* TEXT FOR ANALYSIS
Friday 28 March 2014

Lloyd Fernando Unplugged

Lloyd Fernando


Birthed in Kandy, Sri Lanka (1926) to Ceylon-Sinhalese parents, Lloyd Fernando followed his parents at the tender age of twelve to colonised Malaya or Tanah Melayu. They settled in Singapore in 1938 . This early age migration had a great and deep influence on Lloyd Fernando, both emotionally, psychologically, and mentally. He studied at St. Patrick's until the Japanese occupation in Singapore from 1943 to 1945. Not only was his formal education disrupted, his father as killed during a Japanese bombing raid. After the man of the house's untimely death, young Lloyd took on menial jobs to fend for his mother and younger siblings. Amongst the jobs that honed his skills, and help bring home the bacon were trishaw rider, construction labourer, and apprentice mechanic. He signed up in the Indian National Army, under the Ceylon branch.
Due to the war, he was made a late bloomer for he could only enter University at the age of 29, after passing the Cambridge School Certificate and serving as a schoolteacher for a good few years.  Graduating with double honours in English and Philosophy earned him an assistant lecturer in Universiti Malaya.

* EXERCISE AIM
According to the text about Lloyd Fernando, in what two subjects did he graduate with double honours?

* SOURCE INFORMATION
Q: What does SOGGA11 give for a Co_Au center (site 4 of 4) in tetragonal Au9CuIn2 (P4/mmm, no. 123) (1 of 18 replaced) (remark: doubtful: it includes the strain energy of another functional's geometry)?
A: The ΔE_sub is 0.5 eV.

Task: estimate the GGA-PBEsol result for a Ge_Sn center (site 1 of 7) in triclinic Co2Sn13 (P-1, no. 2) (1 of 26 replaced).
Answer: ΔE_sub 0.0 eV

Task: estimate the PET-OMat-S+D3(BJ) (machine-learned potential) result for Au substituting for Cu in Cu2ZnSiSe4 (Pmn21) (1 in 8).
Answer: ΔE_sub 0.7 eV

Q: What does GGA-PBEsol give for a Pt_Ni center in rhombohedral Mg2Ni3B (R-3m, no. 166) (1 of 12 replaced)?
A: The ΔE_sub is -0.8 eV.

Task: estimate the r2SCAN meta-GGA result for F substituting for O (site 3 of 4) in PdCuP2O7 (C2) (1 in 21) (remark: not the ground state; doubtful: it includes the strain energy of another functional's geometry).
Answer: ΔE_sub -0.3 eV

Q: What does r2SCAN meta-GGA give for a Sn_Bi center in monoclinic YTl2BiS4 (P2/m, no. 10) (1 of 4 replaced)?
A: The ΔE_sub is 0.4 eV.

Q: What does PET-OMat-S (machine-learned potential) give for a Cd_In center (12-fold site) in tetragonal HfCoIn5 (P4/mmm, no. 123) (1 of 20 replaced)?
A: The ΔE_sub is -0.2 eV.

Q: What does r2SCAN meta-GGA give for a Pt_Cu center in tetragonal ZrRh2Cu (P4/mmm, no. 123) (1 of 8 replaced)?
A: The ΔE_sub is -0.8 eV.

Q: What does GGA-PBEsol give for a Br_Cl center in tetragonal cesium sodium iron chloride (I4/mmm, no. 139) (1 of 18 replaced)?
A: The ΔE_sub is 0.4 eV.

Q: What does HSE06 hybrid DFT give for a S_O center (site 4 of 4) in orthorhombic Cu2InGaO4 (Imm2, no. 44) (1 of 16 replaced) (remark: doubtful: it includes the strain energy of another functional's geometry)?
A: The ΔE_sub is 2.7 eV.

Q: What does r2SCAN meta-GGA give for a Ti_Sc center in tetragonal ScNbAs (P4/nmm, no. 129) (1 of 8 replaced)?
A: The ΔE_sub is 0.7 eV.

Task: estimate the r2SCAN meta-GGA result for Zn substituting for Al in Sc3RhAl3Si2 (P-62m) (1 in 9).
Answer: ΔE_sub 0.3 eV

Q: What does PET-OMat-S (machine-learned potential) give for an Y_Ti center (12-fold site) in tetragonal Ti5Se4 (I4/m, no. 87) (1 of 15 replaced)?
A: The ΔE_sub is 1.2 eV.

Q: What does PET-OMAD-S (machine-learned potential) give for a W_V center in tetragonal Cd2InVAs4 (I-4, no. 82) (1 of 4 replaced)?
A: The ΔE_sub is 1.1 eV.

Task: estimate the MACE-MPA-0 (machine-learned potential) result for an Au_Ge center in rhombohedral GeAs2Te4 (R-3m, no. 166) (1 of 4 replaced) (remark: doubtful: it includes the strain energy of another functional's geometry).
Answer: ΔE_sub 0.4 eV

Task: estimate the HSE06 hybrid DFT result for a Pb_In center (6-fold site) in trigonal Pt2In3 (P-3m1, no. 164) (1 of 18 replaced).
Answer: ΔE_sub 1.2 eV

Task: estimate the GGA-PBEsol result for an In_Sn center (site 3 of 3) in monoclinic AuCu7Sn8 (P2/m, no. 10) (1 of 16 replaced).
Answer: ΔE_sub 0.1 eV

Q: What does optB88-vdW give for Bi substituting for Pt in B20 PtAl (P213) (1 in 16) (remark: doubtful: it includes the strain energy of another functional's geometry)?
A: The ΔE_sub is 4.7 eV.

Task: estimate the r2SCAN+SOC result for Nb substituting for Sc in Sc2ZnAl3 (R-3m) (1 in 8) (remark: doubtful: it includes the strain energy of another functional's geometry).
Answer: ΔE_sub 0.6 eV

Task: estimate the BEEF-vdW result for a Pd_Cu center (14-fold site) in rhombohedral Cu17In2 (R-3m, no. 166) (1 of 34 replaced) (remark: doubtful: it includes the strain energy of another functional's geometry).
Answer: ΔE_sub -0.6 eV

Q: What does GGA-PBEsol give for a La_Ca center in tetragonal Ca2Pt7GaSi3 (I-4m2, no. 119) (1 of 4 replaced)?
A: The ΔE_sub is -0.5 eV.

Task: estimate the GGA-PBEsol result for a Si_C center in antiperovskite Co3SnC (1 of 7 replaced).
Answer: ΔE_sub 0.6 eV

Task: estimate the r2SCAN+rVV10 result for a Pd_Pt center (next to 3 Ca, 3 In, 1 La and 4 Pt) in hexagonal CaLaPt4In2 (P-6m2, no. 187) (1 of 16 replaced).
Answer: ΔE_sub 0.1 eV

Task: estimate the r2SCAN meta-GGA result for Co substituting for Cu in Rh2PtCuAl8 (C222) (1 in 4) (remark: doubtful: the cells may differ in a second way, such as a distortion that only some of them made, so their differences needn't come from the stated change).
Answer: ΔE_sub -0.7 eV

* RESPONSE
English and Philosophy.